→ Text:
----------------------------------------
CC Open Source Blog

Indexing License Metadata in Tracker, Week 2

gravatar

by jakin on 2007-06-19

I've made progress extracting licenses from the following formats: Vorbis, MP3, FLAC, PDF, JPEG, TIFF, PNG, PDF, HTML, and MSOffice. They are by no means all done, but for several formats I have patches and am awaiting approval from Tracker.

I've written a GStreamer bug report and submitted a patch to allow reading the WCOP (License URI) id3v2 tag. Discussion continues there.

No luck with video metadata (AVI, Matroska, OGM, Quicktime). Things are just too ad-hoc in that arena to get anything worthwhile done. For Tracker, GStreamer is doing all the work on extracting video metadata, but as far as I can tell, nothing relating to licenses ever gets extracted and passed on to Tracker. GStreamer would need to be updated to read the tags, but that can't be done unless there are consistent specs on how to do so. Exempi can embed XMP into MOV and AVI, but I don't know how to get it back out. It may or may not be feasible to write an extractor that only extracts XMP using Exempi.

Information on various file formats' metadata is available here: http://wiki.creativecommons.org/Tracker_CC_Indexing While Tracker won't specifically be indexing every format mentioned, I'm trying to document the formats relevant to Creative Commons. If I'm missing any important formats, please let me know.

Overall, things are progressing well. At the rate things are going, by the end of the summer I'll have become a manual for file format specifications :-/

Cheers
----------------------------------------
→ Exercise brief:
According to the blog post on indexing license metadata in Tracker, which id3v2 tag is the patch submitted with the GStreamer bug report meant to make readable?
----------------------------------------
Al 3.933 6.989 10.79
Al 0.943 8.104 10.775
Al 6.995 8.094 10.832
Al 5.073 10.009 10.818
Al 11.135 10 10.82
Al 2.064 11.149 10.826
Al 8.122 11.172 10.813
Al 0.954 2.047 10.926
Al 10.031 7.032 10.95
Cu 3.024 3.048 12.104
Cu 9.002 3.061 12.104
Cu -0.001 6.028 12.092
Cu 5.974 6.007 12.107
Cu 3.005 9.1 12.109
Cu 6.012 12.074 12.107
Cu 9.059 9.072 12.159
Cu 0.028 12.08 12.165
Al 0.844 9.818 13.03
Al 6.797 9.94 13.043
Al 8 1.012 13.128
Al 6.886 3.913 13.105
Al 0.889 3.957 13.086
Al 10 5.077 13.12
Al 3.833 5.193 13.084
Al 4.979 8.04 13.141
Al 9.896 11.25 13.064
Al 3.836 11.281 13.059
Al 5.041 2.027 13.153
Al 1.982 7.081 13.171
Al 7.813 7.032 13.297
Al 10.751 1.963 13.386
Al 2.102 1.174 13.462
Al 11.154 7.904 13.477
Al 8.97 9.058 14.676
Al 12.06 12.066 14.683
Al 0.461 2.545 15.229
Al 9.543 6.519 15.236
H 11.835 9.984 16.248
H 8.431 11.117 16.188
C 8.553 10.037 16.358
C 0.091 11.021 16.372
H 1.141 11.002 16.705
H 7.621 9.639 16.788
C 0.414 3.155 17.108
C 9.445 5.923 17.117
H 9.364 9.889 17.087
H 0.986 4.087 17.235
H 8.878 4.983 17.199
H 11.575 11.505 17.155
H 11.466 3.342 17.427
H 10.455 5.747 17.517
H 8.953 6.678 17.748
H 0.845 2.395 17.776

A slab (Al68C4Cu24H12), relaxed in rev-vdW-DF2 with the first 48 atoms held:
108
Lattice="12.0884 0 0 0 12.0884 0 0 0 27.5" pbc="T T F"
Al 3.979 0.957 6
Al 10.023 0.957 6
Al 0.957 2.065 6
Al 7.001 2.065 6
Al 5.088 3.979 6
Al 11.132 3.979 6
Al 2.065 5.088 6
Al 8.11 5.088 6
Al 3.979 7.001 6
Al 10.023 7.001 6
Al 0.957 8.11 6
Al 7.001 8.11 6
Al 5.088 10.023 6
Al 11.132 10.023 6
Al 2.065 11.132 6
Al 8.11 11.132 6
Cu 0 0 7.218
Cu 6.044 0 7.218
Cu 3.022 3.022 7.218
Cu 9.066 3.022 7.218
Cu 0 6.044 7.218
Cu 6.044 6.044 7.218
Cu 3.022 9.066 7.218
Cu 9.066 9.066 7.218
Al 2.065 0.957 8.435
Al 8.11 0.957 8.435
Al 5.088 2.065 8.435
Al 11.132 2.065 8.435
Al 0.957 3.979 8.435
Al 7.001 3.979 8.435
Al 3.979 5.088 8.435
Al 10.023 5.088 8.435
Al 2.065 7.001 8.435
Al 8.11 7.001 8.435
Al 5.088 8.11 8.435
Al 11.132 8.11 8.435
Al 0.957 10.023 8.435
Al 7.001 10.023 8.435
Al 3.979 11.132 8.435
Al 10.023 11.132 8.435
Cu 0 0 9.653
Cu 6.044 0 9.653
Cu 3.022 3.022 9.653
Cu 9.066 3.022 9.653
Cu 0 6.044 9.653
Cu 6.044 6.044 9.653
Cu 3.022 9.066 9.653
Cu 9.066 9.066 9.653
Al 3.988 0.986 10.818
Al 10.031 0.986 10.818
Al 5.078 3.993 10.836
Al 11.122 3.993 10.836
Al 2.056 5.073 10.836
Al 8.1 5.074 10.836
Al 0.966 8.08 10.819
Al 7.009 8.08 10.818
Al 5.069 10.005 10.797
Al 11.113 10.005 10.797
Al 2.047 11.149 10.797
Al 8.091 11.149 10.796
Al 0.968 2.055 10.875
Al 7.012 2.055 10.875
Al 3.99 7.011 10.875
Al 10.034 7.011 10.875
Cu 3.048 3.077 12.097
Cu 9.092 3.077 12.096
Cu 0.027 5.989 12.097
Cu 6.071 5.989 12.096
Cu 6.016 -0.001 12.169
Cu 12.058 -0.001 12.168
Cu 2.993 9.067 12.169
Cu 9.037 9.068 12.168
Al 0.588 9.819 13.059
Al 6.634 9.817 13.059
Al 3.612 11.336 13.059
Al 9.652 11.339 13.059
Al 1.718 1.397 13.535
Al 7.759 1.406 13.538
Al 4.661 1.701 13.492
Al 10.706 1.703 13.491
Al 1.636 7.366 13.494
Al 7.686 7.363 13.49
Al 4.741 7.666 13.536
Al 10.781 7.666 13.536
Al 1.626 4.534 13.593
Al 4.643 4.536 13.592
Al 7.666 4.531 13.593
Al 10.692 4.532 13.592
Al 0.236 2.947 15.209
Al 6.267 2.953 15.213
Al 3.254 6.124 15.213
Al 9.298 6.113 15.21
C 0.112 2.991 17.181
C 6.118 3.004 17.183
C 3.125 6.092 17.184
C 9.172 6.054 17.182
H 5.064 2.961 17.498
H 11.713 3.917 17.52
H 9.091 5.012 17.529
H 2.235 5.533 17.51
H 8.289 6.604 17.541
H 11.617 2.139 17.561
H 6.649 2.157 17.643
H 1.115 2.946 17.633
H 6.555 3.935 17.577
H 4.013 5.607 17.619
H 10.065 6.5 17.645
H 3.058 7.112 17.592

A slab (Al68C4Cu24H12), relaxed in rev-vdW-DF2 with the first 48 atoms held:
108
Lattice="12.0884 0 0 0 12.0884 0 0 0 27.5" pbc="T T F"
Al 3.979 0.957 6
Al 10.023 0.957 6
Al 0.957 2.065 6
Al 7.001 2.065 6
Al 5.088 3.979 6
Al 11.132 3.979 6
Al 2.065 5.088 6
Al 8.11 5.088 6
Al 3.979 7.001 6
Al 10.023 7.001 6
Al 0.957 8.11 6
Al 7.001 8.11 6
Al 5.088 10.023 6
Al 11.132 10.023 6
Al 2.065 11.132 6
Al 8.11 11.132 6
Cu 0 0 7.218
Cu 6.044 0 7.218
Cu 3.022 3.022 7.218
Cu 9.066 3.022 7.218
Cu 0 6.044 7.218
Cu 6.044 6.044 7.218
Cu 3.022 9.066 7.218
Cu 9.066 9.066 7.218
Al 2.065 0.957 8.435
Al 8.11 0.957 8.435
Al 5.088 2.065 8.435
Al 11.132 2.065 8.435
Al 0.957 3.979 8.435
Al 7.001 3.979 8.435
Al 3.979 5.088 8.435
Al 10.023 5.088 8.435
Al 2.065 7.001 8.435
Al 8.11 7.001 8.435
Al 5.088 8.11 8.435
Al 11.132 8.11 8.435
Al 0.957 10.023 8.435
Al 7.001 10.023 8.435
Al 3.979 11.132 8.435
Al 10.023 11.132 8.435
Cu 0 0 9.653
Cu 6.044 0 9.653
Cu 3.022 3.022 9.653
Cu 9.066 3.022 9.653
Cu 0 6.044 9.653
Cu 6.044 6.044 9.653
Cu 3.022 9.066 9.653
Cu 9.066 9.066 9.653
Al 3.97 0.977 10.843
Al 10.064 1.004 10.84
Al 7.017 2.078 10.764
Al 5.129 3.972 10.773
Al 11.141 3.955 10.824
Al 2.059 5.068 10.801
Al 3.929 6.992 10.785
Al 0.936 8.088 10.77
Al 6.976 8.127 10.789
Al 5.058 10.038 10.846
Al 11.126 10.003 10.803
Al 2.061 11.158 10.816
Al 8.121 11.176 10.81
Al 0.986 2.059 10.92
Al 8.124 5.117 10.861
Al 10.04 6.996 10.945
Cu 5.975 0.033 12.146
Cu 3.136 3.048 12.12
Cu 9.066 3.071 12.088
Cu 0.01 5.928 12.088
Cu 5.989 6.023 12.085
Cu 9.058 9.04 12.149
Cu 2.976 9.115 12.128
Cu 0.004 12.077 12.167
Al 0.751 9.746 13.027
Al 7.974 0.996 13.128
Al 5.422 2.395 13.066
Al 3.903 5.221 13.083
Al 4.993 8.095 13.113
Al 6.844 9.984 13.073
Al 9.896 11.183 13.081
Al 3.745 11.345 13.075
Al 1.969 7.078 13.172
Al 1.288 4.169 13.324
Al 7.732 7.146 13.277
Al 2.021 1.293 13.454
Al 10.554 1.744 13.485
Al 7.413 4.339 13.484
Al 10.541 4.557 13.532
Al 11.121 7.65 13.521
Al 9.135 8.913 14.683
Al 0.063 12.077 14.684
Al 0.178 2.739 15.21
Al 9.239 6.109 15.187
H 11.973 10.076 16.337
H 8.654 10.863 16.334
C 8.709 9.768 16.424
C 0.125 11.145 16.434
H 7.743 9.396 16.797
H 1.137 11.239 16.856
H 11.5 11.606 17.134
C 0.109 3.059 17.161
C 9.07 5.991 17.156
H 9.487 9.516 17.16
H 0.238 4.129 17.384
H 8.975 4.94 17.469
H 8.19 6.54 17.521
H 11.23 2.737 17.574
H 9.962 6.411 17.647
H 0.904 2.502 17.679

C 6.293 -2.18 24.147
C 0 0 24.147
C 2.517 0 24.147
C 5.035 0 24.147
C 1.259 2.179 24.147
C 3.776 2.179 24.147
C 6.293 2.179 24.147
C 0 4.359 24.147
C 2.517 4.359 24.147
C 5.035 4.359 24.147
C 1.259 6.539 24.147
C 6.293 -3.634 24.659
C 2.517 -1.454 24.659
C 5.035 -1.454 24.659
C 1.259 0.726 24.659
C 3.776 0.726 24.659
C 6.293 0.726 24.659
C 0 2.906 24.659
C 2.517 2.906 24.659
C 5.035 2.906 24.659
C 1.259 5.086 24.659
C 3.776 5.086 24.659
C 0 7.266 24.659
C 6.293 -3.634 26.195
C 2.517 -1.454 26.195
C 5.035 -1.454 26.195
C 1.259 0.726 26.195
C 3.776 0.726 26.195
C 6.293 0.726 26.195
C 0 2.906 26.195
C 2.517 2.906 26.195
C 5.035 2.906 26.195
C 1.259 5.086 26.195
C 3.776 5.086 26.195
C 0 7.266 26.195
C 5.035 -2.907 26.71
C 1.259 -0.727 26.71
C 3.776 -0.727 26.71
C 6.293 -0.727 26.71
C 0 1.453 26.71
C 2.517 1.453 26.71
C 5.035 1.453 26.71
C 1.259 3.633 26.71
C 3.776 3.633 26.71
C 6.293 3.633 26.71
C 0 5.813 26.71
C 2.517 5.813 26.71
C 5.035 -2.907 28.271
C 1.259 -0.727 28.271
C 3.776 -0.727 28.271
C 6.293 -0.727 28.271
C 0 1.453 28.271
C 2.517 1.453 28.271
C 5.035 1.453 28.271
C 1.259 3.633 28.271
C 3.776 3.633 28.271
C 6.293 3.633 28.271
C 0 5.813 28.271
C 2.517 5.813 28.271
C 6.293 -3.634 28.787
C 2.517 -1.454 28.787
C 5.035 -1.454 28.787
C 1.259 0.726 28.786
C 3.776 0.726 28.787
C 6.293 0.726 28.787
C 0 2.906 28.787
C 2.517 2.906 28.787
C 5.035 2.906 28.787
C 1.259 5.086 28.787
C 3.776 5.086 28.787
C 0 7.266 28.787
C 6.293 -3.634 30.322
C 2.517 -1.454 30.322
C 5.035 -1.454 30.322
C 1.259 0.726 30.322
C 3.776 0.726 30.322
C 6.293 0.726 30.322
C 0 2.906 30.322
C 2.517 2.906 30.322
C 5.035 2.906 30.322
C 1.259 5.086 30.322
C 3.776 5.086 30.322
C 0 7.266 30.322
C 3.776 -2.18 30.834
C 6.293 -2.18 30.834
C 0 0 30.834
C 2.517 0 30.834
C 5.035 0 30.834
C 1.259 2.179 30.834
C 3.776 2.179 30.834
C 6.293 2.179 30.834
C 0 4.359 30.834
C 2.517 4.359 30.834
C 5.035 4.359 30.834
C 1.259 6.539 30.834
C 3.776 -2.18 32.371
C 6.293 -2.18 32.371
C 0 0 32.371
C 2.517 0 32.371
C 5.034 0 32.371
C 1.259 2.179 32.371
C 3.776 2.18 32.371
C 6.293 2.179 32.371
C 0 4.359 32.371
C 2.518 4.359 32.371
C 5.035 4.36 32.371
C 1.259 6.539 32.371
C 5.034 -2.907 32.883
C 1.259 -0.727 32.883
C 3.775 -0.727 32.882
C 6.293 -0.727 32.883
C 0 1.453 32.883
C 2.517 1.453 32.883
C 5.035 1.453 32.883
C 1.259 3.632 32.882
C 3.776 3.633 32.883
C 6.294 3.633 32.882
C 0 5.812 32.883
C 2.517 5.812 32.883
C 5.033 -2.907 34.42
C 3.775 -0.727 34.418
C 6.292 -0.726 34.42
C 0 1.453 34.421
C 2.518 1.453 34.421
C 5.036 1.453 34.42
C 1.259 3.632 34.418
C 3.777 3.633 34.42
C 6.294 3.633 34.418
C 0 5.811 34.42
C 2.517 5.811 34.42
C 1.259 7.992 34.421
C 5.032 -1.452 34.93
C 1.259 0.726 34.933
C 3.777 0.726 34.931
C 6.293 0.726 34.933
C -0.001 2.907 34.931
C 2.518 2.907 34.931
C 5.037 2.908 34.93
C 1.259 5.083 34.93
C 3.776 5.086 34.933
C 6.292 5.086 34.931
C 0 7.265 34.931
C 2.518 7.265 34.931
C 5.03 -1.451 36.466
C 7.549 -1.451 36.468
C 1.259 0.726 36.471
C 3.78 0.727 36.468
C 6.293 0.726 36.473
C 2.52 2.909 36.468
C 5.039 2.909 36.466
C 1.259 5.081 36.466
C 3.776 5.086 36.473
C 6.29 5.087 36.468
C 0 7.262 36.468
C 2.518 7.262 36.468
C 6.283 -2.175 36.973
C 2.522 -0.003 36.977
C 5.035 0 36.985
C 1.259 2.184 36.977
C 3.786 2.185 36.973
C 6.294 2.179 36.985
C -0.001 4.359 36.985
C 2.518 4.359 36.985
C 5.034 4.36 36.985
C 7.547 4.357 36.977
C 1.259 6.528 36.973
C 3.775 6.539 36.985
----------------------------------------
→ Result:
The WCOP (License URI) tag.